- Exercise A: List every organisation that the text on the Hunter's towns names as carrying the name of the place people come from.
- Exercise B: In one or two sentences, explain why the banks put up "buildings of substance" according to the text on the Hunter's towns.

The towns have given people their identities. We sign up to organisations that carry the name of the place we come from: Cessnock Goannas, Maitland Regional Art Gallery, Scone Anglican Church, Kurri Kurri Public School and Singleton Diggers.

The Hunter’s towns emerged when grazing and agriculture came to the region in the nineteenth century. Cessnock and Kurri Kurri then exploded at the start of the 20th century when miners poured into the coalfields.

The rollout of the townships was carefully staged. Streets were laid in grids, with different sized blocks for commercial and residential development. Provision was made for water and sewerage, and later for electricity and street lighting.

The government provided each town with a shire chambers, schools, a courthouse and a police station. These gave each town a democratic structure and an employment base of public servants. From the get-go, being in a town guaranteed health and education services and civic order. A grand pub or two arrived. The banks erected buildings of substance to convince locals their money was safe. And shops gathered around them.

The high street became a street for all. Everyone’s dollar was equal. Window displays were pitched to all comers.People stopped and chatted on every corner in winter and under shady awnings in summer. There was, too, the right to hand out a leaflet, stand on the back of a truck and make a speech, and march right through the middle in celebration, commemoration or protest. The main street was the life of the town.

Heritage lists show how determined our town’s founders were to build town centres that had substance. Cessnock’s Vincent Street has 23 buildings on its heritage list, Dungog’s Dowling Street has 24, Lang Street in Kurri Kurri has 19, Maitland’s magnificent High St has 46, Muswellbrook’s Sydney and Bridge Streets have 32 and the enchanting streets between the river and Adelaide Street in Raymond Terrace boast over 40 listings.

- Source material:
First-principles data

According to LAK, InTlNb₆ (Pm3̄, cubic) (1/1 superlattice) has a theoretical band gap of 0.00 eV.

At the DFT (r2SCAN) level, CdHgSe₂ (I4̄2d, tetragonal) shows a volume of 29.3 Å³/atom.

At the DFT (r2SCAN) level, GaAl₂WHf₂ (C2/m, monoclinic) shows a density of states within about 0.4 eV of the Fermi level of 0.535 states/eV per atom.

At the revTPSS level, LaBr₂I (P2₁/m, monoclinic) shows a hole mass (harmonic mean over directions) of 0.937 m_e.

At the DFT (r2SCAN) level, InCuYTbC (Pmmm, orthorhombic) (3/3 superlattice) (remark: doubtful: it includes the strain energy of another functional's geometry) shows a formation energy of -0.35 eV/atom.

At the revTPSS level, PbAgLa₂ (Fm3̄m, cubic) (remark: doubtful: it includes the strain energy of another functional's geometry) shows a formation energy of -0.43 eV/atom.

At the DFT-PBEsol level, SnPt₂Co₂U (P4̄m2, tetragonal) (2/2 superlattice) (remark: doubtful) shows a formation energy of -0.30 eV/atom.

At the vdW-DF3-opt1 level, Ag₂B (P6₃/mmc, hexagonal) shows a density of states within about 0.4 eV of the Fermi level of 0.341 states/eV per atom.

* * *

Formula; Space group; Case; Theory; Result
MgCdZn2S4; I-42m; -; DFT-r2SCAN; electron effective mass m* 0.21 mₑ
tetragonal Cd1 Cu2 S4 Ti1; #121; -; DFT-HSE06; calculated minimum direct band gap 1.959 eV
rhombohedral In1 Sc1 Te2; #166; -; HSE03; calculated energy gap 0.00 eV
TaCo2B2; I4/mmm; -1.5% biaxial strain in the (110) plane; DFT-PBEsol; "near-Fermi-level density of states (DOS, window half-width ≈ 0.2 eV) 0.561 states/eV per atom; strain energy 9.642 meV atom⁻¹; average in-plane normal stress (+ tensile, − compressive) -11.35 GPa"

...

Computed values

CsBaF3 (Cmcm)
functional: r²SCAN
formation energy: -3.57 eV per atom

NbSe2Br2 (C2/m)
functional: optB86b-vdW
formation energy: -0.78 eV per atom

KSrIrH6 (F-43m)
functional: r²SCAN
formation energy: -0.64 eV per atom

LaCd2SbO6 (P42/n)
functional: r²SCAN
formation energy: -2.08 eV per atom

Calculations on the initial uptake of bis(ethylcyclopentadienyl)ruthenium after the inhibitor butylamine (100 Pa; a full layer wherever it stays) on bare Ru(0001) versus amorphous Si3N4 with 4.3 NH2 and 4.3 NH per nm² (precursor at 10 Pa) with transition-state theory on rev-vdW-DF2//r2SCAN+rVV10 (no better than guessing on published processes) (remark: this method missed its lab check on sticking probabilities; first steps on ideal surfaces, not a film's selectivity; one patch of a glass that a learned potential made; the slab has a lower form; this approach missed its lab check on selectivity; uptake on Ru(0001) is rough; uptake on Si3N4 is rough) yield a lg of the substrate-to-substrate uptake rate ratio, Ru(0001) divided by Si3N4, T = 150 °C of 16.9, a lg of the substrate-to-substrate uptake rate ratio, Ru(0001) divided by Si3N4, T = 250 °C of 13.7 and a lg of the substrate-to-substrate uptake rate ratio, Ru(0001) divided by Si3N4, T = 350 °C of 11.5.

- Task answer A:
- Cessnock Goannas
- Maitland Regional Art Gallery
- Scone Anglican Church
- Kurri Kurri Public School
- Singleton Diggers

- Task answer B: The banks erected buildings of substance to convince locals that their money was safe.